Eden is long gone. A land of milk and honey turned out to be a land also with hostile neighbors and less than a homeland where all would be well.
Paradise is a myth. All appearances of Paradise have been at best momentary or illusionary. Therefore wherever humans live, whatever locale is their “paradise” the challenges posed by their imperfect surroundings must be dealt with. Those living near rivers must accommodate for occasional flooding. Those living on earth-quake prone turf must build and live in ways to reduce the damage caused by earthquakes, those in cold places need heat while those in warm climes need cooling and those in tornado allies need a windowless room for retreat.
Author, professor, Jared Diamond wrote a book titled “Collapse”. Professor Diamond visited and researched many places where entire societies once lived, but collapsed, even disappeared. He studied the abandoned Norse settlements in Greenland and various Anasazi settlements in the Southwest where a whole people seemed to disappear. Many other societies from the Roman Empire to Easter Island were researched for this book.
What Professor Diamond discovered is that all of these societies that collapsed, many, across the centuries, had a few things in common. Typically one reason is often given for a society’s collapse, say barbarians sacking Rome, or climate change affecting the Anasazi. Diamond’s research revealed instead a combination of factors at play in the culture’s demise.
The second factor these cultures had in common was their failure to adapt to change. The Norse tried to live in Greenland just as they did in their homeland. Dairy cattle, and farm methods from home, for example, just did not cut it in snow covered, frigid Greenland.
I have seen this with churches, with my hometown area’s economy, and much more. When any group large or small moves forward assuming things will always be the same, their time becomes limited. I have seen this with ideologies as well.
New realities must always be acknowledged and dealt with. Adaptations are a necessity for survival. I marvel, for example, at those opposing electric vehicles who say, “Electric cars will not be the future.” In one sense they are correct. Electric cars actually are the present. Look around. Tesla now sells more cars than Chevrolet. But don’t get too hooked on electric vehicles. Something else will be around technology’s and history’s corners to someday replace them.
Much reluctance to change and a willingness to adapt can stem from a poor theology. God did not create us to be a static creature. Evolution has been the pattern of life since the very first life form began to adapt and evolve. This, apparently, is how God intended God’s creation to be, to survive. It is a very natural condition for humans and for all life forms.
Climate change is a frightening scenario. Yet climate change of one type or another has been with the earth since its beginning. We humans are still here because our predecessors were able to adapt. And so must we.
Adaptation is more than reducing emissions and our carbon footprint. Large companies are here to stay at least for now it would appear. They have contributed much to ecological harm.
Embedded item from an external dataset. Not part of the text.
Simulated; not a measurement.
{"formula": "C6H2Br2ClF", "space_group": "P2_1/c", "property": "refractive index and optical absorption", "method": {"name": "r²SCAN+rVV10 by independent particles, moved to HSE06's gap, without excitons, local fields, phonons or spin–orbit coupling", "program": "dft", "known_error": "In our tests on three crystals of molecules or rare-gas atoms the refractive index was 6 to 9% too high, partly because their relaxed cells are denser than the measured ones."}, "notes": ["Local fields, which are strong in a molecule or a molecular ion, would lower the index most along its bonds, and can halve the birefringence.", "The onsets rest on HSE06's gap, which is too narrow in such crystals, and leave out excitons, which lower a real edge and so take back much of that error, or reverse it. In our two tests, that gap lay 0.3 and 0.4 eV above the measured edge of absorption.", "The remaining notes are on the crystal's structure and ground state.", "In a crystal of molecules, the gap in r²SCAN+rVV10 was typically 35 to 45% narrower than by G₀W₀ in our tests."], "structure": {"cell": {"a": 3.827, "b": 13.329, "c": 14.256, "beta": 93.18}, "sites": [["C", "4e", 0.0683, 0.2149, 0.1629], ["C", "4e", 0.094, 0.2109, 0.5954], ["C", "4e", 0.1869, 0.2303, 0.2564], ["C", "4e", 0.2455, 0.1206, 0.6229], ["C", "4e", 0.3381, 0.1769, 0.7803], ["C", "4e", 0.3703, 0.1018, 0.714], ["H", "4e", 0.0021, 0.2228, 0.5231], ["H", "4e", 0.4899, 0.0304, 0.7323], ["Br", "4e", 0.125, 0.5902, 0.3753], ["Br", "4e", 0.4911, 0.6497, 0.5955], ["Cl", "4e", 0.1475, 0.1382, 0.3395], ["F", "4e", 0.2754, 0.0486, 0.5583]], "relaxed_in": "r²SCAN+rVV10", "starting_structure": "a measured one from the Crystallography Open Database"}, "values": {"refractive_index_at_long_wavelengths": 1.85, "electronic_permittivity": 3.44, "refractive_index_at_589_nm": 1.9, "refractive_index_at_589_nm_by_polarisation": {"at 15° from a": 1.65, "along b": 1.99, "at 18° from c": 2.05}, "birefringence_at_long_wavelengths": 0.359, "birefringence_at_589_nm": 0.399, "abbe_number": 24, "onset_of_direct_absorption_at_1_per_μm_eV": 4.82, "onset_above_band_gap_eV": 0.15, "onset_of_direct_absorption_at_10_per_μm_eV": 4.89, "direct_absorption_at_589_nm_per_μm": 0, "efficiency_of_an_ideal_solar_cell_0.5_μm_thick_by_direct_absorption_percent": 0.0}, "ground_state": {"method": "r²SCAN+rVV10", "program": "dft", "energy_above_hull_meV_per_atom": 244, "magnetic_order": "none"}, "notes_on_the_results": {"notes": ["Every transition is moved up by 0.84 eV, which makes the least direct gap 4.82 eV, as in HSE06. The band gap in HSE06 is 4.67 eV, and without phonons nothing is absorbed between the two.", "The transition across r²SCAN+rVV10's least direct gap, at Γ, is weak: its Kane energy 2|p|²/m is 0.73 eV, as a mean over polarisations. That is summed over the 3 transitions within about 0.03 eV of the lowest. The first transition at that point whose mean Kane energy is 1 eV or more lies 0.10 eV higher. But absorption is strong just above that gap, so the transition across the least direct gap doesn't describe the edge.", "Some polarisation reaches 1 per μm at 4.82 eV, and at 5.02 eV all of them do, a spread of 0.20 eV. The first polarisation lies at 44° from c and the last at 37° from a, 87° apart.", "Up to 12 eV, the mean ε₂, smoothed by 0.1 eV, has peaks of 7.4 at 5.7 eV, 1.8 at 6.8 eV, 2.0 at 7.8 eV and 4.1 at 10.4 eV."]}, "run_times": {"this_property": ["HSE06 single point with band energies (48 atoms, 10 k-points, bands at 6 k-points): 30 s on 32 vCPUs (Intel Xeon).", "r²SCAN+rVV10 single point with independent-particle optics (48 atoms, 28 k-points, 14-point k-mesh for the optics, 259 bands, k·p interpolation between the k-points): 89 s on 16 vCPUs (Intel Xeon).", "r²SCAN+rVV10 single point with independent-particle optics (48 atoms, 28 k-points, 1 k-point for the optics, 85 empty bands): 38 s on 16 vCPUs (Intel Xeon).", "Together these used 50 vCPU-minutes."]}}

In some places, however, they have behaved well. We must work with them to incentivize the good behavior while holding them accountable for bad. That is, we must adapt, we need to change our behavior.
It is not only geographic locations that fail to be paradise. It is those in them who fail to be a people worthy of paradise. Human history is, in many ways, a living out, a constant adaptation, of dealing with this very imperfect reality. The Constitution of the United States was written as it was because, “Men are not angels” according to one of its authors, James Madison.
The question with which we must struggle as we move into all futures, is not “Should we change and adapt?” Instead the question is, “How must we change and adapt?”
We must assume life will never be one particular way, however ideal we find life at some moment.